Giuliano Amato, a member of the PSI, resigned as prime minister in April 1993. His government was succeeded by a technocratic government led by
Carlo Azeglio Ciampi.
Dissolution became the main symbol of the late PSI. Craxi resigned as party secretary in February 1993. Between 1992 and 1993, most members of the party left politics and three PSI deputies committed suicide. Craxi was succeeded by two Socialist trade-unionists, first
Giorgio Benvenuto and then by
Ottaviano Del Turco. In the December 1993 provincial and municipal elections, the PSI was virtually wiped out, receiving around 3% of the vote. In Milan, where the PSI had won 20% in 1990, the PSI received a mere 2% and was shut out of the council. Del Turco tried in vain to regain credibility for the party. By the
1994 Italian general election, the PSI was in a state of near-collapse. Its remains contested the election as part of the
Alliance of Progressives dominated by the
post-Communist incarnation of the PCI, the
Democratic Party of the Left (PDS). Del Turco had quickly changed the party symbol to reinforce the idea of innovation, which did not stop the PSI gaining only 2.2% of the votes compared to 13.6% in 1992. The PSI elected 16 deputies, as well as 14 senators, down from 92 deputies and 49 senators of 1992. Most of them came from the left wing of the party as Del Turco himself did.

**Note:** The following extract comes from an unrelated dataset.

{"compound": "Ir2InSi", "space_group": "#10", "method": "r2SCAN", "nearest neighbours (Ir–Si) [Å]": 2.46, "nearest neighbours (Ir–In) [Å]": 2.79}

Most Socialists joined other political forces, mainly
Forza Italia, the new party led by
Silvio Berlusconi, the
Patto Segni, and
Democratic Alliance. The party was disbanded on 13 November 1994 after two years in which almost all of its longtime leaders, especially Craxi, were involved in
Tangentopoli and decided to leave politics. The 100-year-old party closed down, partially thanks to its leaders for their personalisation of the PSI.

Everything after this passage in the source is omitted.